Doug Jones is no stranger to the lush, fantastical worlds dreamed up by Guillermo del Toro. Throughout his decorated career, Jones has become something of an expert in the field of creature effects (see: Hellboy, Pan’s Labyrinth), and will soon lend his expertise to Star Trek Discovery.
But CBS’ rebooted series isn’t the only project lining Doug Jones’ 2017 slate – The Shape of Water, Guillermo del Toro’s fantastical new feature, is also cramming up the pipeline, and while chatting to Collider, the actor shed new light on del Toro’s eccentric Cold War drama. First and foremost, it’s “not a sci-fi film, [nor] is it a genre film,” according to Jones, who elaborated on both his character – a one-off fish man who’s considered the last of his species – and the otherworldly love story that underpins The Shape of Water.

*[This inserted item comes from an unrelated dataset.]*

Computed values

cobalt copper germanide (Co3Cu2Ge) in Cmmm; GGA-PBEsol; mass density 9.416 g cm⁻³; mean nearest-neighbour distance 2.461 Å; cell length a 3.634 Å; lattice parameter b 10.71 Å; unit-cell parameter c 3.411 Å; mean bond length between the Co site and its 12 nearest neighbours 2.503 Å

“It’s not a sci-fi [film], it’s not a genre film, but I am a creature in it. I’m a fish man that’s kind of a one-off. I’m an enigma, nobody knows where I came from; I’m the last of my species so I’m like a natural anomaly. And I’m being studied and tested in a U.S. government facility in 1963, so the Russian Cold War is on, the race for space is on, so there’s all that backdrop and that undercurrent. I’m being tested for how can they use me for advantages in military or space travel, or my technology—can we make this usable for humans? So they’re trying to keep me a secret from the Russians.”

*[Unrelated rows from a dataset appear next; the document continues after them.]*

Computed values

crystal, symmetry, method, remark, result, experimental value
cubic KF, #225, LDA, -, shear modulus (Hill average) 21.27 GPa; Young's modulus (Hill average) 55.03 GPa; elastic constant C11 98.51 GPa; elastic constant C12 17.40 GPa; elastic constant C44 13.39 GPa, "shear modulus = 16.7 GPa (NaCl structure, polycrystal, 298 K, Voigt-Reuss-Hill average of single-crystal constants, from single-crystal elastic constants), Young's modulus = 41 GPa, C11 = 65.6 GPa (NaCl structure, single crystal, 298 K, adiabatic, ultrasonic), C12 = 14.6 GPa (NaCl type, single crystal, 298 K), C44 = 12.8 GPa (rock salt, single crystal)"
chalcopyrite AgAlTe₂, -, GGA-PBEsol, -, hole mass (harmonic mean over directions) 0.233 m_e; shear modulus (Hill average) 17.59 GPa; Young's modulus (Hill average) 47.25 GPa; elastic constant C11 66.20 GPa; elastic constant C12 42.25 GPa; elastic constant C13 42.94 GPa, -
TiGa, Pm-3m, MACE-MPA-0 (machine-learned potential), doubtful: the cell is unstable against strain in DFT, elastic constant C11 7.31 GPa; elastic constant C12 116.2 GPa; elastic constant C44 33.34 GPa, -
HfNiSi, F-43m, GGA-PBEsol, -, lowest optical phonon at the zone centre (negative if imaginary) 245.6 cm⁻¹; birefringence (extraordinary less ordinary index) 0.000, -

Headed up by Octavia Spencer, Michael Shannon and Sally Hawkins as a cranky cleaning lady stationed in that government facility, The Shape of Water looks set to continue del Toro’s knack for pushing the envelope. The Mexican filmmaker and writer may have got his big break in the horror genre with The Devil’s Backbone, but over the years we’ve seen del Toro tackle alternate worlds, ghosts, ghouls, and giant, hulking robots in Pacific Rim, so a trip back in time to the height of the Cold War ought to be essential viewing for any fan of the reputable director.
The Shape of Water is being readied for a late 2017 release, and just recently scored a composer: Alexandre Desplat.